WHEREAS, in connection with the Purpose, it is necessary for the M2DMG or its clients to disclose certain confidential and/or proprietary information including, but not limited to, certain technical information, market research, membership data, analyses, studies, developments, processes, present and/or future product information, pricing information, business plans or other documents, information and materials that contain or reflect such information, irrespective of the form of communication (collectively, “Confidential Information”);

NOW, THEREFORE, in consideration of the mutual promises and covenants contained in this Agreement, the parties agree as follows:

  1. Disclosure of Confidential Information. M2DMG may disclose and transmit certain Confidential Information, as the disclosing party determines in its discretion, to each other in connection with the Purpose. Any Confidential Information so supplied shall be marked or otherwise identified as “Confidential.”
  2. Maintenance of Confidentiality. The Confidential Information shall be used by the DEVELOPER solely for the Purpose. The receiving party shall not, either directly or indirectly:
  1. Use any Confidential Information for any other purpose; or
  2. Disclose, reveal, report, publish or give any Confidential Information to any other person or entity.
  1. Exceptions. The obligations of the DEVELOPER under Paragraph 2 shall not extend to any part of the Confidential Information to the extent that it: (i) can be demonstrated to have been available to the public known at the time of the disclosure or becomes part of the public domain through no fault of the receiving party; (ii) can be demonstrated to have been independently developed or acquired by the receiving party without reference to or reliance upon such Confidential Information; (iii) is furnished to the receiving party by a third party who is under no obligation to the disclosing party to keep the information confidential; or (iv) is required to be disclosed by law, provided that the receiving party takes reasonable and lawful actions to avoid and/or minimize such disclosure and promptly notifies the disclosing party so that the disclosing party may take lawful actions to avoid and/or minimize such disclosure.
  2. Return of Confidential Information. The DEVELOPER acknowledges and agrees that all Confidential Information and all reports, data, notes and other documents and records made or compiled by the receiving party or made available to the receiving party by the disclosing party concerning the Confidential Information are and shall remain the property of the disclosing party. All such Confidential Information and other materials and documents, and all copies thereof, in the possession or control of the receiving party shall be promptly delivered to the disclosing party upon request by the disclosing party.
  3.  No Other Rights.

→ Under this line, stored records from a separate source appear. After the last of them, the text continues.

Calculated properties

With DFT-r2SCAN, we obtain for monoclinic Cu₂Sc₂SO₃ [Cm] a mean distance from the Sc site to its first shell of neighbours of 2.122 Å.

Calculations on Sc₆Bi₅Te (C2/m) with r2SCAN+rVV10 yield a shear modulus of 39.4 GPa, a Young's modulus of 98.7 GPa, a Poisson ratio of 0.25, a density of 7.53 g/cm³, a hydrostatic bulk modulus of 66.6 GPa and a universal anisotropy index of 0.96.
Calculations on ScFe₄B (P6/mmm) with r2SCAN yield a plasma frequency of 3.59 eV, a rms Fermi velocity of 4.03 ×10⁵ m/s, a resistivity times mean free path of 17.8 ×10⁻¹⁶ Ω m², a lowest plasma frequency of 2.79 eV, a highest plasma frequency of 4.81 eV and a resistivity times mean free path along best axis of 12.2 ×10⁻¹⁶ Ω m².
Calculations on Cs₂CeO₃ (Cmc2₁) with r2SCAN yield an energy above hull of 0.0 meV/atom, a cohesive energy of 4.83 eV/atom and a density of 5.22 g/cm³.
With r2SCAN, we obtain for Ta₄NbW₄ (I4/mmm) a plasma frequency of 6.43 eV, a rms Fermi velocity of 5.62 ×10⁵ m/s, a resistivity times mean free path of 7.45 ×10⁻¹⁶ Ω m², a lowest plasma frequency of 5.96 eV, a highest plasma frequency of 7.29 eV and a resistivity times mean free path along best axis of 5.78 ×10⁻¹⁶ Ω m².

First-principles data

Task: estimate the PBEsol result for a thin film exposing the (10-10) face of SrAl (approximately 12 Å thick, with In on the outermost Al sites).
Answer: density of states within about 0.2 eV of the Fermi level 1.001 states/eV per atom

Task: estimate the r2SCAN result for MgCuAs (No. 156).
Answer: density of states within about 0.2 eV of the Fermi level 0.095 states/eV per atom

Q: What does r2SCAN give for Fe2IrAl3 (No. 123)?
A: The density of states within about 0.2 eV of the Fermi level is 0.594 states/eV per atom, the spin polarisation near the Fermi level is -69.68 %, the elastic constant C33 is 348.1 GPa, the elastic constant C44 is 148.0 GPa and the largest spin moment on one atom is 0.846 μB.

Task: estimate the PBEsol result for a (1 1 0)-oriented Sc6As2S surface (No. 12) (3.5 Å thick film).
Answer: density of states within about 0.2 eV of the Fermi level 1.477 states/eV per atom

Task: estimate the PBEsol result for a (1 1 0)-oriented YAgCu surface (No. 107) (5.0 Å thick film).
Answer: density of states within about 0.2 eV of the Fermi level 0.817 states/eV per atom

Task: estimate the LDA result for AgCuNiSn (No. 166).
Answer: density of states within about 0.2 eV of the Fermi level 0.435 states/eV per atom

Q: What does r2SCAN give for a (1 0 0)-oriented In8Al surface (No. 139) (10.1 Å thick film) (remark: doubtful)?
A: The density of states within about 0.2 eV of the Fermi level is 0.433 states/eV per atom.

Q: What does BLYP give for the (110) surface of Hf5In3 (P4/mmm) (6.5 Å film)?
A: The density of states within about 0.2 eV of the Fermi level is 1.257 states/eV per atom.

Task: estimate the r2SCAN result for TaRuCoZn (No. 216).
Answer: density of states within about 0.2 eV of the Fermi level 0.129 states/eV per atom

Task: estimate the r2SCAN+SOC result for RhSn2 (No. 140).
Answer: density of states within about 0.2 eV of the Fermi level 0.375 states/eV per atom

Q: What does HSE06 give for Sc2Ag3 (No. 139)?
A: The density of states within about 0.2 eV of the Fermi level is 0.450 states/eV per atom.

Task: estimate the BEEF-vdW result for the (001) surface of Ag4Zn2Ga5 (C2/m) (12.6 Å film) (remark: doubtful).
Answer: density of states within about 0.2 eV of the Fermi level 0.287 states/eV per atom

Q: What does r2SCAN give for a (10-11)-oriented MgNi2In4 surface (No. 166) (3.7 Å thick film) (remark: doubtful)?
A: The density of states within about 0.2 eV of the Fermi level is 0.534 states/eV per atom.

Q: What does LDA give for a (1 1 0)-oriented Ti2NbIn surface (No. 225) (4.6 Å thick film)?
A: The density of states within about 0.2 eV of the Fermi level is 1.427 states/eV per atom.

Q: What does LDA give for KPrTe2 (R-3m)?
A: The density of states within about 0.2 eV of the Fermi level is 3.444 states/eV per atom, the mean Fermi velocity is 0.253 10⁵ m/s, the spin polarisation near the Fermi level is 100 % and the largest spin moment on one atom is 2.070 μB.

Task: estimate the PBEsol result for a (0 1 0)-oriented Ag6ZnGa5 surface (No. 12) (4.4 Å thick film) (remark: doubtful).
Answer: density of states within about 0.2 eV of the Fermi level 0.616 states/eV per atom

Calculated properties

MnCoO4 [Pmc2_1] | r2SCAN+U+rVV10 and HSE06 | single-crystal elastic constant C11 356 GPa | single-crystal elastic constant C12 83.9 GPa | single-crystal elastic constant C13 21.8 GPa | single-crystal elastic constant C22 346 GPa | single-crystal elastic constant C23 20.9 GPa | single-crystal elastic constant C33 48.3 GPa
CuIn5S8 [F-43m] | r²SCAN | single-crystal elastic constant C11 98.0 GPa | single-crystal elastic constant C12 66.1 GPa | single-crystal elastic constant C44 42.6 GPa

First-principles data

[DFT-r2SCAN] Al [Fm-3m], at 6 GPa: density of states within about 0.2 eV of the Fermi level = 0.325 states/eV per atom, mean Fermi velocity = 15.60 10⁵ m/s, melting point = 1471 K [measured: Al (Fm-3m) at ambient pressure: melting point = 933.52 K]
[DFT-PBEsol] inverse Heusler Fe2NiSi: density of states within about 0.2 eV of the Fermi level = 0.991 states/eV per atom, mean Fermi velocity = 2.773 10⁵ m/s, spin polarisation near the Fermi level = -50.23 %, largest spin moment on one atom = 2.472 μB
[DFT (LDA)] trigonal PtSTe [P3m1, trigonal], at a pressure of 0.5 GPa: density of states within about 0.2 eV of the Fermi level = 0.275 states/eV per atom, mean Fermi velocity = 4.676 10⁵ m/s
[DFT-PBEsol] Sr2VMnO6 [P4/mmm]: density of states within about 0.2 eV of the Fermi level = 0.214 states/eV per atom, spin polarisation near the Fermi level = -25.15 %, largest spin moment on one atom = 2.745 μB
[DFT-PBE] monoclinic Mo-Re-Zn-Al compound Mo2Re2ZnAl [Cm, monoclinic], (100) in-plane biaxial strain of +3.6%, no out-of-plane cell relaxation: density of states within about 0.2 eV of the Fermi level = 0.583 states/eV per atom, energy relative to the unstrained cell = 54.83 meV/atom, mean in-plane stress, positive in tension = 14.84 GPa
[DFT-PBE] LaMnSi2 [Cmcm], -1% biaxial strain in the (010) plane: density of states within about 0.2 eV of the Fermi level = 0.329 states/eV per atom, spin polarisation near the Fermi level = -13.31 %, largest spin moment on one atom = 2.152 μB [measured: unstrained LaMnSi2 (TbFeSi2 type, Cmcm): ordered moment = 2.07 μB (for Mn, neutron diffraction)]
[r²SCAN+D3(BJ)] hexagonal TaSnS4 (tantalum tin sulfide) [P-6m2, hexagonal]: density of states within about 0.2 eV of the Fermi level = 0.470 states/eV per atom
[DFT (LDA)] PbSn [R-3m]: density of states within about 0.2 eV of the Fermi level = 0.499 states/eV per atom, mean Fermi velocity = 13.74 10⁵ m/s, energy relative to the P2/c structure = -21.36 meV/atom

Simulation summary

Calculations on CaLuS$_2$ (P4/mmm) (fixed CaLaS$_2$ cell) with LDA yield a density of states within about 0.2 eV of the Fermi level of 0.321 states/eV per atom and a mean Fermi velocity of 7.221 10⁵ m/s. Calculations on VCrIr$_3$Mn$_3$ (P$\bar{6}$m2) (ε_[11$\bar{2}$0] = +1%, uniaxial) with r²SCAN yield a density of states within about 0.2 eV of the Fermi level of 1.289 states/eV per atom, an energy relative to the unstrained cell of 1.507 meV/atom and a uniaxial stress, positive in tension of 3.610 GPa. Calculations on MgLaAg2Hg2 (P-3m1) with r²SCAN+D3(BJ) yield a density of states within about 0.2 eV of the Fermi level of 0.610 states/eV per atom. Calculations on Hf$_3$VCN$_3$ (I4mm) with HSE06 (remark: not the ground state) yield a density of states within about 0.2 eV of the Fermi level of 0.109 states/eV per atom, a spin polarisation near the Fermi level of -57.95 % and a largest spin moment on one atom of 2.052 μB.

Nothing in this Agreement shall be deemed to constitute the grant by the disclosing party to the receiving party of any license or other right with respect to any intellectual property right or interest belonging to the disclosing party.
  4. No Assignment. This Agreement is personal to the parties and may not be assigned without the prior written consent of the other party.
  5. Governing Law. The construction, validity, performance, enforcement and effect of this Agreement shall be governed by the laws of the State of Illinois, without regard to its conflict of laws principles.
  6.  Amendment. This Agreement may not be changed, modified, released, discharged, abandoned or otherwise terminated in whole or in part, except by an instrument in writing, agreed to and signed by a duly authorized representative of each party.
  7. Entire Agreement. This Agreement constitutes the entire and exclusive agreement between the parties with respect to the subject matter hereof and supersedes and cancels all previous negotiations, agreements, commitments and writings in respect thereof.
  8. Term. The obligations of the DEVELOPER under the terms of this Agreement shall continue in full force and effect for three years after the Effective Date.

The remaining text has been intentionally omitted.